BOGOTA, Colombia--Eight-year-old Angie was running to catch up with her cousins on their way home from church when she stepped on a landmine that exploded and ripped off her leg.
Like hundreds of Colombian children whose lives have been derailed by mines, the impact on her and her family was measureless.
Angie had to leave school after that fateful day in 2008, and her father, Raul Trespalacios, had to quit his job so they could move from their farm in northern Colombia to the city for treatment and rehabilitation.
Their story is all too common in Colombia, where the countryside is littered with landmines more than five decades into an intractable guerrilla war.
“When a child steps on a mine, it changes not only her life but her family's,” said Claudia Bernal of activist group Colombianitos (“Little Colombians”), which helps child mine victims get prostheses and rehab.
“Often they live in the countryside and have to leave to get treatment for their children or because they live in fear of the armed groups that placed the mine,” she told.
Last month, the government and the Revolutionary Armed Forces of Colombia (FARC), the main guerrilla group, announced a landmark agreement to work together on clearing mines as part of a two-year-old peace process.
But in the past 25 years, more than 11,000 people have been killed or wounded by landmines in Colombia, including 1,124 minors.
It has the second-highest casualty rate from landmines in the world, after Afghanistan.
Of Colombia's child mine victims, 21 percent have been killed and 79 percent wounded — the result of a weapon designed to maim its victims and maximize the burden on the enemy.
A child's loss of an arm or leg can in some ways be more traumatic for parents than children, experts say.
“Children cope with the loss much more calmly than adults.
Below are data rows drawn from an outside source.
DFT results

Task: estimate the HSE result for monoclinic Bi1 K3 Na3 Sb1 in Cm.
Answer: theoretical E_gap 0.66 eV

Task: estimate the HSE result for orthorhombic Pt3 Sb2 in Ibam.
Answer: theoretical E_gap 0.00 eV

Q: What does HSEsol+SOC give for the hexagonal In1 Sc1 Zr1(10-10) surface in P6₃/mmc (4.3 Å film)?
A: The theoretical E_gap is 0.00 eV.

Task: estimate the HISS result for the (11-20) surface of PtAu3 in P-6m2 (8.4 Å film).
Answer: theoretical E_gap 0.00 eV

Q: What does GGA-PBEsol give for the hexagonal Mo1 N2 Zn1(11-20) surface in P6₃/mmc (4.3 Å film)?
A: The theoretical E_gap is 0.00 eV.

Task: estimate the HSE result for the tetragonal Si1 Ta2(100) surface in I4/mcm (6.1 Å film).
Answer: theoretical E_gap 0.00 eV
Experimentally, bulk Si1 Ta2 (I4/mcm) has a band gap of 0 eV (metallic, no gap).

Task: estimate the r2SCAN+SOC result for the tetragonal Mg1 Sc1 Zr2(110) surface in P4mm (8.9 Å film).
Answer: theoretical E_gap 0.00 eV

Task: estimate the DFT-LDA result for Si2GeC2 in Cm.
Answer: theoretical E_gap 0.00 eV

Q: What does HSE give for Au2Sn2Sb in Cmc21?
A: The theoretical E_gap is 0.00 eV.

Q: What does HSE give for YTiVIr2 in F222?
A: The theoretical E_gap is 0.00 eV.

Q: What does HSE give for a (001) surface slab of Bi4 Sc5 Se1 (about 15 Å thick (on the ordered crystal's own axes), with As for the outermost Bi)?
A: The theoretical E_gap is 0.00 eV.

Q: What does HSE give for CdWSe4 in Pnc2?
A: The theoretical E_gap is 0.00 eV.

Q: What does HSE12s give for the (101) surface of YRuSb2 in P4/nmm (11.8 Å film)?
A: The theoretical E_gap is 0.00 eV.

Q: What does HSE give for the tetragonal At2 Cs2 O1 Rb2(100) surface in I4/mmm (5.7 Å film)?
A: The theoretical E_gap is 2.30 eV.

Task: estimate the OFR2 result for orthorhombic Ni1 O4 Zn3 in Cmmm (remark: not the ground state).
Answer: theoretical E_gap 0.56 eV

Q: What does HSE give for the rhombohedral O1 Ti12 Zr6(0001) surface in R-3m (9.6 Å film)?
A: The theoretical E_gap is 0.00 eV.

First-principles data

r²SCAN+rVV10 run on CaHfCl6 (P-31c) finished: V/N = 28.1 Å³/atom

Simulation summary

Calculations on the reaction P-O + H2O → P-OH + H-O of one molecule with one P-O bond in amorphous Si28B6P4O75 (BPSG, 3 B : 2 P : 14 Si) (precursor complex for attack on P bonded to 4 O at one representative 1.56 Å bond, leaving O bonded to 1 P and 1 Si, 151° bond angle at that O) with r2SCAN+rVV10 (remark: the glass is a bond-switching model; other bonds change too) yield a net charge on the attacked P by Bader partitioning of 3.79 e, a Bader charge of the leaving oxygen of -1.60 e, a partial charge (Bader) on the molecule's O of -1.41 e and a q_Bader(transferred H) of 0.70 e.
With r2SCAN+rVV10, we obtain for the reaction P=O + HF → P(F)-OH of one molecule with one P=O bond in phosphosilicate glass with one P to eight Si (modelled as Si32P4O74) (at one 1.45 Å bond picked for a low product, with the attacked P bonded to 4 O, and the double bond's O to 1 P, before the molecule comes) (remark: the glass is a bond-switching model) a net charge on the attacked P by Bader partitioning of 3.76 e and a Bader charge on the O atom of the double bond of -1.46 e.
First-principles data

single Ir adatom on Cu(111) with both in-plane lattice constants reduced by 1.5% by r²SCAN+rVV10 => nearest-neighbour distance to Cu at the saddle point for the most facile hop 2.36 Å, adatom z coordinate at the saddle point of the easiest hop, with the clean surface's topmost atom at z = 0 1.82 Å, Bader charge in the transition state (TS) of the easiest hop -0.37 e, abs(m<sub>s</sub>) of the adatom from Hirshfeld partitioning, saddle point of the lowest-barrier hop 1.17 Bohr magnetons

Al3Sc (#221), W dissolved, Δμ_i ≤ 0 and vacancy E_f ≥ 0 as the only bounds on the rich limits, no limits from other compounds by optB86b-vdW on r2SCAN geometries (remark: the same calculation in r2SCAN missed its lab check) -> Al-rich equilibrium activation enthalpy of diffusion via V_Al, with its most stable site as the zero of energy 4.35 eV, activation energy for Al-vacancy-mediated diffusion at equilibrium under Sc-rich conditions, referenced to the most stable site 2.83 eV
DFT results

According to rev-vdW-DF2//r²SCAN+rVV10, the reaction [C2H5S]* + Mo(CO)6 → [C2H5S]Mo(CO)5* + CO at a full inhibitor layer of ethanethiol (bound by EtSH + OH* → C2H5S* + H2O; 4.5 per nm²) on amorphous Al2O3 with 7.2×10¹⁴ OH/cm² (cell footprint 1.11 nm²) (remark: not checked against measurements; one patch of a glass that a learned potential made; the slab has a lower form) has a transition-state energy (relative to the separated reactants) of 0.85 eV, an activation barrier (from the adsorbed state) of 1.22 eV, a reaction energy (from the separated reactants to the adsorbed products) of 0.42 eV and a reaction energy (from the separated reactants to the separated products) of 0.42 eV.

According to rev-vdW-DF2//r²SCAN+rVV10, the reaction Mo(cht)(CO)3 → C10H7MoO3* + H* (by C-H scission; Mo(cht)(CO)3 = tricarbonyl(cycloheptatriene)molybdenum) at a full inhibitor layer of acetic acid (bound by AcOH → C2H3O2* + ½ H2; 7.4 per nm²) on bare W(110) (1.48 nm² cell) (remark: not checked against measurements; from a constrained structure, not a true saddle; the inhibitors move aside, over an unknown barrier) has a transition-state energy (relative to the separated reactants) of 6.96 eV, an activation barrier (from the adsorbed state) of 7.53 eV and a shift of the transition-state energy by the inhibitor (inhibited less uninhibited surface, each at its best site) of 12.21 eV.

According to r²SCAN+rVV10, the reaction O-[C3H9Si]* + HfCp(NMe2)3 → O-Hf(C5H5)(NMe2)2* + [C3H9Si]NMe2 (HfCp(NMe2)3 = (cyclopentadienyl)tris(dimethylamido)hafnium) at a full inhibitor layer of (dimethylamino)trimethylsilane (bound by SiMe3(NMe2) + H* → SiC3H9* + C2H7N; 2.8 per nm²) on amorphous SiO2 with 4.1 OH per nm² (1.45 nm² cell) (remark: not checked against measurements; an unconfirmed saddle; one patch of a glass that a learned potential made; the slab has a lower form) has a transition-state energy (relative to the separated reactants) of 2.00 eV and an activation barrier (from the adsorbed state) of 2.64 eV.

At the rev-vdW-DF2//r²SCAN+rVV10 level, the etch step (*N)2SiF2 + HF(g) + iPrOH(g) → (*N)SiF3 + *NH + CH3(CH(CH3)(OH))(g) (HF breaking the Si-N back bond, with iPrOH as the proton's relay; once the site has reacted with 1 HF; the site also has a dative bond to *NH2) on β-Si3N4(0001) with 6.0 NH2 and 6.0 NH per nm² (1.50 nm² cell) (remark: r2SCAN+rVV10 missed its lab check on barriers; a lower path may exist) shows a transition-state energy (relative to the separated reactants) of -0.19 eV and a reverse barrier (from the adsorbed products) of 0.84 eV.

According to r²SCAN+rVV10, the reaction [C5H14NSi]* + AlMe3 → Me* + [C5H14NSi]AlMe2* (AlMe3 = trimethylaluminium) at a full inhibitor layer of (dimethylamino)trimethylsilane (bound by SiMe3(NMe2) → SiC5H14N* + ½ H2; 1.9 per nm²) on clean ruthenium (0001) surface (cell footprint 1.57 nm²) (remark: not checked against measurements; an unconfirmed saddle) has a transition-state energy (relative to the separated reactants) of 0.66 eV and an activation barrier (from the adsorbed state) of 1.43 eV.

First-principles data

We ran DFT-PBEsol on D023 MnPd3 in I4/mmm (+1% biaxial strain in the (100) plane) and found that its N(E) within ~0.2 eV of EF is 0.933 states/eV per atom, its spin polarization near the Fermi level is -0.27 %, its maximum local spin moment is 3.872 Bohr magnetons, its E_strain is 1.112 meV/atom and its half-trace of the in-plane stress tensor (compression negative) is 1.403 GPa. In the lab, unstrained MnPd3 (I4/mmm) shows an ordered moment of 4 μB (powder, for Mn, neutron diffraction).

When MnNi7 in Cmmm (using the MnPd7 cell parameters) is calculated with DFT-PBEsol, the N(E) within ~0.2 eV of EF is 1.694 states/eV per atom, the spin polarization near the Fermi level is -76.99 %, the maximum local spin moment is 3.810 Bohr magnetons, the magnetocrystalline anisotropy energy (positive for an easy axis) is -0.063 meV/atom, the Ku is -0.702 MJ/m³ and the M_orb for the most magnetic atomic species is 0.014 Bohr magnetons.

When AuNi2Zn in I4/mmm (-2.25% biaxial (001) strain at constant perpendicular cell length) is calculated with DFT-r2SCAN (remark: doubtful: the average over energy may be far from the value at the Fermi level itself, and can even change the other way), the N(E) within ~0.2 eV of EF is 0.792 states/eV per atom.

When A15 Cr3Pt (+2.25% biaxial (111) strain at constant perpendicular cell length) is calculated with rSCAN, the N(E) within ~0.2 eV of EF is 1.515 states/eV per atom.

The real problem ... is families that can't accept and manage extremely large amounts of guilt,” said psychologist Maythem Mendez of the CIREC rehabilitation center in the Colombian capital, Bogota.
Angie, who is now a fast-growing 15-year-old and considers herself a “completely normal” teenager, was at the rehabilitation center to try on a new prosthetic leg, which will probably have to be replaced again in a year.
As he watched her try out her new prosthesis, Raul, a single father who is now 45, recalled the long struggle to pick up the pieces of their lives.
After five years of refusing to leave Angie's side, he finally managed to go back to work in the fields two years ago.
“A psychologist told me I had gone even crazier than Angie. She deals with it better than me. I'm still not used to seeing her like that, even after seven years. I saw her born whole and now there's something missing,” he said.
Doubts about Mine Clearing
Her father says he is skeptical of the new demining program, which is due to begin in several weeks.
“I don't trust them,” he said.
Colombia, which signed the 1997 Ottawa Treaty banning the use of landmines, has admitted it faces a tall task to eradicate them.
President Juan Manuel Santos has warned it will take at least a decade.
Authorities say nearly 700 of the country's 1,120 municipalities may be mined, and it is not uncommon to find landmines near schools or sports fields.
“If God helps us, we'll have peace in Colombia,” said Angie.
“I'd like that, because then no one else would fall” on a mine, she added.
Since it erupted in the 1960s, the Colombian conflict has killed 220,000 people, drawing in the army, leftist guerrilla groups, right-wing paramilitaries and drug traffickers.